Handling incidents

How the CKI team is tracking and resolving incidents

This page has an internal companion page which might contain additional information.

General idea

GitLab issues are used to track incidents. They not only cover the immediate incident response, but also further work such as documentation improvements or root cause remediation to prevent similar incidents.

Life cycle of an incident issue

Incidents go through the following phases visible on the incident issue board:

CWF::Incident::Active: The incident is significantly affecting the production environment.
CWF::Incident::Mitigated: The incident is affecting the production environment in a limited way.
CWF::Incident::Resolved: The incident is no longer affecting the production environment. Some work remains to be done, e.g. further monitoring, documentation or root cause remediation.
Closed: The issue is closed when all outstanding work items are completed. Any remaining CWF::Incident::* labels are removed.

To keep track of issues responsible for incident tracking, the label CWF::Type::Incident is applied. This allows the incident board to select issues related to incidents. This label will stay on the issues even after they are closed.

Consistent application of the labels is enforced by the sprinter webhook.

Creating a new incident issue

Create a new GitLab issue, e.g.

on the top bar on a project page, select the plus sign (+) and then, under This project, select New issue from the top bar ("+")
on the left sidebar on a project page, select Issues and then, in the upper-right corner, select New Issue
on a project page, press the i shortcut
on the incident issue board, select the appropriate list menu (⋮) and then Create new issue

Unless the issue was created through the incident issue board, make sure to tag the issue with at least CWF::Type::Incident.

Converting between an incident issue and a normal issue

To convert a normal issue into an incident issue, add the CWF::Type::Incident label to it, e.g.
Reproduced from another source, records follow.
Calculated properties

vdW-DF-C09 gives the Cd<sub>Ag</sub> defect (8-fold site) in AlZnAg<sub>2</sub>F<sub>7</sub> (space group Imma) (substituted fraction x = 1/8) (remark: doubtful: it includes the strain energy of another functional's geometry) a ΔE<sub>sub</sub> of -0.67 eV.

r2SCAN gives the Bi<sub>Ge</sub> defect (site 2 of 3) in SrBaGe<sub>3</sub> (space group C2/c) (substituted fraction x = 1/18) a ΔE<sub>sub</sub> of -0.13 eV.

PBEsol predicts that the Re<sub>Si</sub> defect in B2 RuSi (substituted fraction x = 1/16) has a ΔE<sub>sub</sub> of 3.94 eV.

r2SCAN predicts that the Fe<sub>Pd</sub> defect in PdPt<sub>5</sub> (space group P4/mmm) (substituted fraction x = 1/4) (remark: doubtful) has a ΔE<sub>sub</sub> of -0.96 eV.

MACE-MPA-0 (machine-learned potential) predicts that In substituting for Au in Sr3Pt7Au2 (space group C2/m) (1 in 6) has a ΔE<sub>sub</sub> of -0.45 eV.

r2SCAN+rVV10+SOC predicts that the Te<sub>S</sub> defect (site 2 of 3) in ordered WS<sub>1.5</sub>Se<sub>0.5</sub> (space group P1) (substituted fraction x = 1/18) (remark: doubtful: it includes the strain energy of another functional's geometry) has a ΔE<sub>sub</sub> of 1.52 eV.

rev-vdW-DF2 predicts that the Mg<sub>Hf</sub> defect in rock salt HfN (space group Fm-3m) (substituted fraction x = 1/27) (remark: doubtful: it includes the strain energy of another functional's geometry) has a ΔE<sub>sub</sub> of 1.02 eV.

r2SCAN gives Ta substituting for Mo in W3MoCrN5 (space group P3m1) (1 in 4) a ΔE<sub>sub</sub> of -1.82 eV.

PBEsol predicts that the Bi<sub>V</sub> defect in B-V<sub>2</sub>O<sub>5</sub> (space group C2/c) (substituted fraction x = 1/8) has a ΔE<sub>sub</sub> of 5.90 eV.

SOGGA predicts that the Co<sub>Ru</sub> defect in RuMnYC<sub>2</sub> (space group I-4m2) (substituted fraction x = 1/5) (remark: doubtful: it includes the strain energy of another functional's geometry) has a ΔE<sub>sub</sub> of -0.99 eV.

r2SCAN predicts that a substitutional vanadium impurity at the Nb site in RuNb<sub>3</sub> (space group Pm-3n) (substituted fraction x = 1/24) has a ΔE<sub>sub</sub> of 0.16 eV.

PBEsol gives the N<sub>O</sub> defect (site 4 of 4) in ordered Sn<sub>0.75</sub>Ge<sub>0.25</sub>O<sub>2</sub> (space group Pmmm) (substituted fraction x = 1/16) a ΔE<sub>sub</sub> of 4.67 eV.

SCAN+rVV10 gives As substituting for S in Ag2HgSiSSe3 (space group Cm) (1 in 4) (remark: doubtful: it includes the strain energy of another functional's geometry) a ΔE<sub>sub</sub> of 1.53 eV.

vdW-DF3-opt2 predicts that Br substituting for C in V2AlC MAX phase (space group P63/mmc) (1 in 8) (remark: doubtful: it includes the strain energy of another functional's geometry) has a ΔE<sub>sub</sub> of 5.43 eV.

PBEsol predicts that B substituting for N (next to 1 Hf, 4 Nb and 1 Ti) in HfTi2NbN4 (space group P4mm) (1 in 16) (remark: doubtful) has a ΔE<sub>sub</sub> of 1.60 eV.

PBEsol predicts that the Zn<sub>Mg</sub> defect (next to 1 Al, 4 Cu and 8 Mg) in AlCuMg<sub>2</sub> (space group P4mm) (substituted fraction x = 1/16) has a ΔE<sub>sub</sub> of 0.05 eV.

r2SCAN gives the Br<sub>N</sub> defect in Al<sub>6</sub>C<sub>3</sub>N<sub>2</sub> (space group R-3m) (substituted fraction x = 1/8) a ΔE<sub>sub</sub> of 5.74 eV.

vdW-DF2 gives the I<sub>Cl</sub> defect (next to 6 Cs) in Ag<sub>2</sub>Cs<sub>3</sub>Cl<sub>3</sub>Br<sub>2</sub> (space group Fmmm) (substituted fraction x = 1/9) (remark: doubtful: it includes the strain energy of another functional's geometry) a ΔE<sub>sub</sub> of 0.59 eV.

AM05 gives the F<sub>O</sub> defect (site 11 of 14) in La<sub>2</sub>Si<sub>2</sub>O<sub>7</sub> (space group P1) (substituted fraction x = 1/28) (remark: doubtful: it includes the strain energy of another functional's geometry) a ΔE<sub>sub</sub> of 2.33 eV.

SCAN+rVV10 gives the Ce<sub>Ta</sub> defect in α-Ta<sub>2</sub>C (space group P-3m1) (substituted fraction x = 1/18) (remark: doubtful: it includes the strain energy of another functional's geometry) a ΔE<sub>sub</sub> of 3.12 eV.

PET-OMAD-S (machine-learned potential) predicts that the Au<sub>Pd</sub> defect in PdPt<sub>3</sub>CaB (space group P6/mmm) (substituted fraction x = 1/6) has a ΔE<sub>sub</sub> of -0.15 eV.

PBEsol gives the Zn<sub>Pt</sub> defect (site 1 of 5) in Ag<sub>5</sub>Pt<sub>7</sub> (space group Pmm2) (substituted fraction x = 1/21) a ΔE<sub>sub</sub> of -0.83 eV.

vdW-DF3-opt2 predicts that Be substituting for Mg in rock-salt MgSe (space group Fm-3m) (1 in 27) (remark: doubtful: it includes the strain energy of another functional's geometry) has a ΔE<sub>sub</sub> of 2.15 eV.

MACE-MPA-0 (machine-learned potential) predicts that the S<sub>N</sub> defect (site 4 of 6) in Al<sub>3</sub>Ga<sub>2</sub>ScN<sub>6</sub> (space group P3m1) (substituted fraction x = 1/18) has a ΔE<sub>sub</sub> of 1.55 eV.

Task: estimate the rev-vdW-DF2//r2SCAN+rVV10 result for (1,3-cyclohexadiene)(methylcyclopentadienyl)iridium adsorbed on α-cristobalite SiO2(101) with 4.9 single silanols per nm² (coverage 0.61 per nm², intact) (remark: the same calculation in r2SCAN+rVV10 missed its lab check).
Answer: adsorption energy, defined as E(adsorbate/surface) − E(surface) − E(free adsorbate) -0.79 eV

Task: estimate the RPA+rSE@PBEsol//r2SCAN+rVV10 result for pyridine adsorbed on bare α-Al2O3(0001) (coverage 0.73 per nm², intact).
Answer: adsorption energy, defined as E(adsorbate/surface) − E(surface) − E(free adsorbate) -2.00 eV

Q: What does r2SCAN+rVV10 give for AlMe3 adsorbed on Si0.5Ge0.5(100)-(2×1), with one Cl on each dimer atom (coverage 0.82 per nm², intact) (remark: not checked against measurements; one random arrangement of the alloy; counts from the monomer, though the vapour can be largely dimers; at best metastable, as a reacted form is lower in r2SCAN+rVV10)?
A: The adsorption energy, defined as E(adsorbate/surface) − E(surface) − E(free adsorbate) is -0.43 eV.

Q: What does RPBE//rev-vdW-DF2 give for Ir(acac)3 adsorbed on Si-terminated IrSi(011) (axes b < a < c) (acac: acetylacetonate) (remark: the same calculation in rev-vdW-DF2 missed its lab check)?
A: The energy of adsorption (negative = exothermic) is 0.66 eV and the formation energy w.r.t. Ir(s) + CH4(g) + H2O(g) + H2(g) is 20.88 eV.

Q: What does RPA@PBEsol//r2SCAN+rVV10 give for TiCl4 adsorbed on aminated monoclinic HfO2(001), with 3.8 bridging NH2 and 3.8 bridging OH per nm² (coverage 0.95 per nm², intact) (remark: not checked against measurements; the surface is metastable, as it has a lower form)?
A: The adsorption energy, defined as E(adsorbate/surface) − E(surface) − E(free adsorbate) is -1.64 eV.

Task: estimate the RPA+rSE@PBEsol//r2SCAN+rVV10 result for bare m-ZrO2(-111) with adsorbed TiCl4 (coverage 0.75 per nm², intact) (remark: not checked against measurements).
Answer: adsorption energy, defined as E(adsorbate/surface) − E(surface) − E(free adsorbate) -3.03 eV

Task: estimate the HSE06-D3//r2SCAN+rVV10 result for Ti(NMe2)4 adsorbed on Si(100)-(2×1), with one Cl on each dimer atom (coverage 0.85 per nm², intact) (remark: not checked against measurements; the gap nearly closes, so it's sensitive to the cell and method).
Answer: adsorption energy, defined as E(adsorbate/surface) − E(surface) − E(free adsorbate) -0.64 eV

Task: estimate the ωB97M-V//r2SCAN+rVV10 result for BuSH adsorbed on β-Si3N4(0001) with 6.0 F and 6.0 NH per nm² (coverage 0.67 per nm², intact) (remark: not checked against measurements).
Answer: adsorption energy, defined as E(adsorbate/surface) − E(surface) − E(free adsorbate) -0.59 eV

Q: What does rev-vdW-DF2 give for CH3 adsorbed on Al/Ni-terminated NiAl(110) precovered with 5.3 CH3 per nm² (0.94 nm² cell) (remark: this method missed its lab check on clean surfaces)?
A: The energy of adsorption (negative = exothermic) is -1.76 eV and the change in adsorption energy relative to the clean surface (positive = weaker binding) is -0.08 eV.

Q: What does rev-vdW-DF2//r2SCAN+rVV10 give for OH/fluorinated rutile-TiO2(110) (F_t 5.2 nm⁻², F_br 5.2 nm⁻²) (coverage 0.87 per nm², intact) (remark: not checked against measurements; a self-trapped state could be lower; the gap nearly closes, so it's sensitive to the cell and method; depends on the slab's thickness; the surface is metastable, as it has a lower form; a bond of the surface opens)?
A: The adsorption energy, defined as E(adsorbate/surface) − E(surface) − E(free adsorbate) is -1.74 eV.

Q: What does r2SCAN+rVV10 give for Mo(C6H6)2 adsorbed on bare θ-TaN(0001), ending in Ta (coverage 1.12 per nm², intact) (remark: this method missed its lab check; partly dissociated, with a bond stretched by over 18%; the surface is metastable, as it has a lower form)?
A: The adsorption energy, defined as E(adsorbate/surface) − E(surface) − E(free adsorbate) is -4.95 eV.

Task: estimate the optB88-vdW//rev-vdW-DF2 result for HCHO on Si-terminated RhSi(011) (MnP prototype, axes b < a < c) (remark: the same calculation in rev-vdW-DF2 missed its lab check).
Answer: energy of adsorption (negative = exothermic) -1.62 eV and reaction energy to form it from the gases CH4, H2O and H2 0.65 eV

Task: estimate the r2SCAN+rVV10 result for SiH2(NEt2)2 adsorbed on bare Ge(100), with buckled dimers (p(2×2)) (coverage 0.39 per nm², intact) (remark: this method missed its lab check).
Answer: adsorption energy, defined as E(adsorbate/surface) − E(surface) − E(free adsorbate) -1.54 eV

Q: What does r2SCAN+rVV10 give for Zr(NEtMe)4 adsorbed on TiN(111), with a full layer of O in the places of the next N (coverage 0.68 per nm², intact) (remark: not checked against measurements; an idealized termination; a bond of the surface opens)?
A: The adsorption energy, defined as E(adsorbate/surface) − E(surface) − E(free adsorbate) is -2.18 eV.

Task: estimate the optB88-vdW//rev-vdW-DF2 result for AlH3(N(CH3)3) adsorbed on Mo(110) precovered with 5.3 Br per nm² (1.12 nm² cell) (remark: the same calculation in rev-vdW-DF2 missed its lab check on clean surfaces; the layer rearranges into a higher form than its reference, and a lower one may exist; it may split as it lands).
Answer: energy of adsorption (negative = exothermic) -2.79 eV

Task: estimate the r2SCAN+rVV10 result for HNMe2 adsorbed on bare NiSi(010), in the setting Pnma, whose b is the shortest axis (coverage 0.89 per nm², intact) (remark: not checked against measurements; the thin slab distorts; the surface is metastable, as it has a lower form).
Answer: adsorption energy, defined as E(adsorbate/surface) − E(surface) − E(free adsorbate) -1.77 eV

on the right sidebar on an issue page, select Edit next to Labels, and then select the CWF::Type::Incident label
in the comment box on an issue page (e shortcut), write /label ~"CWF::Type::Incident" and submit the comment

To convert an incident issue into a normal issue, remove the CWF::Type::Incident label from it, e.g.

on the right sidebar on an issue page, select Edit next to Labels, and then deselect the CWF::Type::Incident label
in the comment box on an issue page (e shortcut), write /unlabel ~"CWF::Type::Incident" and submit the comment

Transitioning an incident issue between the different phases

To transition an incident issue to a different phase (<PHASE>), e.g.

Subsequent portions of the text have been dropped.